Documentation
¶
Overview ¶
Package pipeline provides composable data processing stages and export writers for the Foxhound scraping framework.
Index ¶
Constants ¶
This section is empty.
Variables ¶
This section is empty.
Functions ¶
This section is empty.
Types ¶
type Chain ¶
type Chain struct {
// contains filtered or unexported fields
}
Chain combines multiple Pipeline stages into a single Pipeline. Stages are executed in the order they were provided to NewChain. If any stage returns nil (drop), the item is dropped and subsequent stages are skipped. If any stage returns an error, processing stops and the error is returned immediately.
type Clean ¶
type Clean struct {
// TrimWhitespace calls strings.TrimSpace on every string field value.
TrimWhitespace bool
// StripHTML removes HTML tags (matching <…>) from every string field value.
StripHTML bool
// NormalizePrice converts currency strings like "$1,234.56" to float64.
// The $, €, £ currency prefixes and comma separators are removed before parsing.
// Non-parseable strings are left unchanged.
NormalizePrice bool
// NormalizeDate parses common date strings and rewrites them as "2006-01-02".
// Unrecognised strings are left unchanged.
NormalizeDate bool
}
Clean performs data cleaning on item fields. Each option is applied in order: TrimWhitespace → StripHTML → NormalizePrice → NormalizeDate.
type FieldTransform ¶
type FieldTransform struct {
// Field is the source field name.
Field string
// RegexFind is the pattern to match (empty = skip regex).
RegexFind string
// RegexReplace is the replacement string (supports $1, $2, etc).
RegexReplace string
// RenameTo renames the field (empty = keep original name).
RenameTo string
// CoerceTo converts the field value: "int", "float", "bool", "string".
CoerceTo string
}
FieldTransform defines a transformation to apply to a single item field.
type FieldTransformPipeline ¶
type FieldTransformPipeline struct {
// contains filtered or unexported fields
}
FieldTransformPipeline applies a list of field transformations to each item.
func NewFieldTransformPipeline ¶
func NewFieldTransformPipeline(transforms []FieldTransform) *FieldTransformPipeline
NewFieldTransformPipeline creates a pipeline from a list of transforms.
type ItemDedup ¶
type ItemDedup struct {
// KeyField is the item field used as the deduplication key.
KeyField string
// contains filtered or unexported fields
}
ItemDedup drops duplicate items based on a key field. The first item with a given key value passes through; subsequent items with the same key are dropped (Process returns nil, nil). Items that are missing the key field entirely are also dropped.

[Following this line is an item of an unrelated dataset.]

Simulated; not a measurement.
{"formula": "YAl3", "space_group": "P6_3/mmc", "property": "relaxed structure and ground state", "method": {"name": "rev-vdW-DF2", "program": "VASP 6.6.1", "in_general": "The crystal is relaxed with density functional theory in VASP, a plane-wave PAW code, using rev-vdW-DF2, a nonlocal van der Waals functional, with spin. DFT starts from a learned potential's guess (PET-MAD or PET-OMat) where that lies near the starting structure, and from the starting structure too where the guess goes far. A few collinear magnetic orders are tried wherever a moment survives, and the relaxation keeps the starting symmetry unless such an order lowers it. All this is at 0 K, for perfectly ordered crystals, without zero-point energy, spin–orbit coupling or a Hubbard U. VASP gives the energies, forces and stresses, and our own optimiser moves the atoms and the cell, with the stress corrected for the finite cutoff."}, "structure": {"cell": {"a": 6.293, "c": 4.562}, "sites": [["Y", "2c", "1/3", "2/3", 0.25], ["Al", "6h", 0.8531, 0.7062, 0.25]], "relaxed_in": "rev-vdW-DF2", "starting_structure": "a calculated one from the Materials Project", "before_relaxation": {"space_group": "P6_3/mmc", "cell": {"a": 6.266, "c": 4.595}, "sites": [["Y", "2c", "1/3", "2/3", 0.25], ["Al", "6h", 0.8548, 0.7096, 0.25]]}}, "values": {"volume_Å3_per_atom": 19.56, "density_g_per_cm3": 3.6, "formation_energy_eV_per_atom": -0.463, "band_gap_eV": 0.0, "magnetic_order": "none"}, "notes_on_the_results": {"notes": ["Relaxed YAl₃: space group P6_3/mmc, 8 atoms in the primitive cell, 19.56 Å³ per atom, 3.60 g/cm³", "Neighbours: Y has 12 Al (6 at 3.05 and 6 at 3.15 Å) [anticuboctahedron]. Al has 6 Al (2 at 2.77 and 4 at 2.79 Å) and 4 Y (2 at 3.05 and 2 at 3.15 Å).", "Formation energy: −0.463 eV per atom, from hcp Y (space group P6_3/mmc) and fcc Al (space group Fm-3m).", "Magnetism: no moments survive from a start with parallel spins.", "Band gap (rev-vdW-DF2): none, so it is a metal. The density of states at the Fermi level, averaged over about 0.1 eV, is 0.34 per eV per atom."]}, "run_times": {"this_calculation": ["VASP, rev-vdW-DF2 single point, 2 runs (8 atoms): 37 s (36 k-points, spin-polarised, light settings) and 46 s (441 k-points) on 16 vCPUs.", "The learned potential PET-OMat, finite-difference Hessian to precondition DFT's relaxation, 2 runs (8 atoms): 8 to 11 s each on 4 vCPUs (AMD EPYC).", "VASP, rev-vdW-DF2 relaxation, 2 runs (8 atoms, 4 steps): 96 s (175 k-points) and 2.2 min (441 k-points) on 16 vCPUs.", "VASP, rev-vdW-DF2 single point with band energies (8 atoms, 441 k-points, bands at 96 k-points): 63 s on 16 vCPUs (Intel Xeon).", "Together these used 1.7 vCPU-hours."]}}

ItemDedup is safe for concurrent use.
func NewItemDedup ¶
NewItemDedup returns an ItemDedup that deduplicates on keyField.
type Transform ¶
type Transform struct {
// Fn is the user-provided transformation function.
Fn func(item *foxhound.Item) (*foxhound.Item, error)
}
Transform applies a user-defined function to each item. The function may return a modified item, nil to drop the item, or an error. If Fn is nil, the item is returned unchanged.
type Validate ¶
type Validate struct {
// Required is the list of field names that must be present and non-empty.
Required []string
}
Validate is a pipeline stage that drops items missing required fields. A field is considered missing if it is absent from item.Fields or if its value is an empty string.